Australias best bowler is Mitchell Johnson. Mitch is a star taking 3/87 in the first innings.




4 Aussies ended up with century's from the First Innings. Fee Fi Fo Fum, I smell the blood of an Englishman. We assume the Aussies will live happily ever after.
(Warning: This Post will sound more entertaining if you read it in an English accent, like the fat controller in Thomas The Tank Engine.)
AFL....Just when you dared to remove the Ice Pack from your forehead after watching Geelong V St Kilda, they hit you with blockbuster number 2! The Pies and the Dogs! 2 Sides so Evenly matched, you can only squeeze one measly point between them!
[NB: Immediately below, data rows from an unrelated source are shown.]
Calculated properties

CaMg [Pm$\bar{3}$m, cubic] / r²SCAN+rVV10 / volume: 31.1 Å³/atom
AlGaInSb$_{4}$Y [Pm, monoclinic] / r²SCAN / lowest optical phonon at the zone centre (negative if imaginary): 22.57 cm⁻¹
InAl3As4 [Pmm2] / r²SCAN (remark: without LO-TO splitting) / highest zone-center phonon: 378 cm-1
Ca$_{2}$SrTe$_{3}$ [P$\bar{3}$m1, trigonal] / GGA-PBEsol / elastic Debye temperature: 234.3 K
ordered Hf$_{1.5}$Zr$_{0.5}$Sn [P$\bar{4}$m2, tetragonal], -1.5% biaxial strain in (001), no Poisson relaxation / PET-OMat-S (machine-learned potential) (remark: without LO-TO splitting) / highest zone-center phonon: 223 cm-1
ordered CsNa$_{0.5}$Li$_{0.5}$Te$_{0.25}$Se$_{0.75}$ [Fmm2, orthorhombic], at 6 GPa / HSE / lattice constant a: 9.258 Å / lattice constant b: 9.280 Å / lattice constant c: 15.26 Å / density: 4.844 g/cm³ / mean distance to the nearest neighbour: 2.953 Å / shortest distance from Se to its first shell of neighbours: 2.687 Å
KNaTeBr6 [P312], +1% uniaxial strain along [11-20] / MS2 / calculated band gap: 2.74 eV
body-centered cubic gold / r²SCAN / density: 18.55 g/cm³ / mean distance to the nearest neighbour: 2.840 Å / lattice constant a: 3.279 Å / mean distance from Au to its 8 nearest neighbours: 2.840 Å [measured: Au (fcc, Fm-3m): density 19.31 g/cm³]
Cu$_{2}$NbTi$_{3}$ [P4/mmm, tetragonal], cell parameters taken from Ti$_{3}$NbPd$_{2}$ / optB86b-vdW / calculated band gap: 0.00 eV
Bi$_{2}$CdEu$_{2}$ [Cmc2$_{1}$, orthorhombic] / HSE (remark: doubtful: it relaxed to a cell whose proportions differ from the given one's by over 8%) / magnetic moment: 2.80 μB/atom
RuB (ruthenium monoboride) [Immm, orthorhombic] / r²SCAN / formation energy: -0.35 eV/atom
Br$_{6}$CdIrRb [P312, trigonal] / GGA-PBEsol / elastic constant C44: 5.51 GPa / highest zone-centre vibration of the computed cell: 227.8 cm⁻¹ / Poisson's ratio (Hill average): 0.323 / longitudinal speed of sound in a polycrystal: 2.229 km/s / transverse speed of sound in a polycrystal: 1.141 km/s / elastic Debye temperature: 117.4 K
Al3AsSb2 [P63mc] / GGA-PBEsol / elastic constant C13: 29.72 GPa / elastic constant C33: 120.8 GPa / elastic constant C44: 24.47 GPa / Poisson's ratio (Hill average): 0.277 / Vickers hardness (empirical estimate): 4.598 GPa / longitudinal speed of sound in a polycrystal: 4.906 km/s
PtSe$_{2}$Te$_{2}$Zr [P3m1, trigonal], under uniaxial strain of +1.5% in the [11$\bar{2}$0] direction, other dimensions fixed / r²SCAN+D3(BJ) / density of states within about 0.2 eV of the Fermi level: 0.167 states/eV per atom / energy relative to the unstrained cell: 2.082 meV/atom / uniaxial stress, positive in tension: 1.757 GPa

The Pies take the cake as the Double D's (Davis & Didak) continue to wreak havock.
The game could have gone either way in the end. Just when the Pies looked to be in control, there was a 6 goal surge by the Dogs in the last quarter. And just like against the Cats, the Dogs lose by a whisker ;-)
Barry Hall has punched his last Jaw. The former Saint (St Kilda player that is, not good guy), and Current Swan retires due to anger management problems, funnily enough. Ahh Barry, we will miss your intimidating glare. He retires on this score sheet:
Barry Hall Bio
Sydney 2002-06,
-250 games
-273 goals
- 2 Knockouts

Wise man once say; 'no Ablett, no Geelong'. this week wise man say; 'no Ablett, Scarlett, Milburn, Ling, Kelly, Johnson, Ottens, Mackie and Varcoe, No F%$#ing team left at all!' Literally. The Lions pounce on the depleted Cats as Geelong lose 2 in a row for the 1st time in Joel Selwoods career.
The Crows had an impressive 117 point win over the Dockers with 'The Porpus' Jason Porplyzia getting 5 goals. Fev had a Record haul too for the Blues with 9.
Rugby League..Roosters player Nate Myles defecates semi-naked in a hotel lobby. In his defence a member of the Footy Show said; 'if a naked, hungover footy player knocked on your door and asked to do a poo in your room at 3am, would you let him? Dont think so'....Maybe not but Im betting a 5 Star hotel would have a toilet in the Lobby guys. Maybe not a 2 star, but a 5 star for sure ;-).
Yes I'm aware he kind of looks like he's doing a poo in this pic, ahh the irony.THAT IS ALL.
.*Disclaimer: The Sports Lounge may contain 2/3 of your daily fibre intake. No this does not mean we will give you the shits. Warning this last paragraph may not be accurate. Conditions apply and portions of this blog have been edited for your discomfort. Spoken by Tan for the Sports Lounge Party Melbourne (say that last sentance really fast).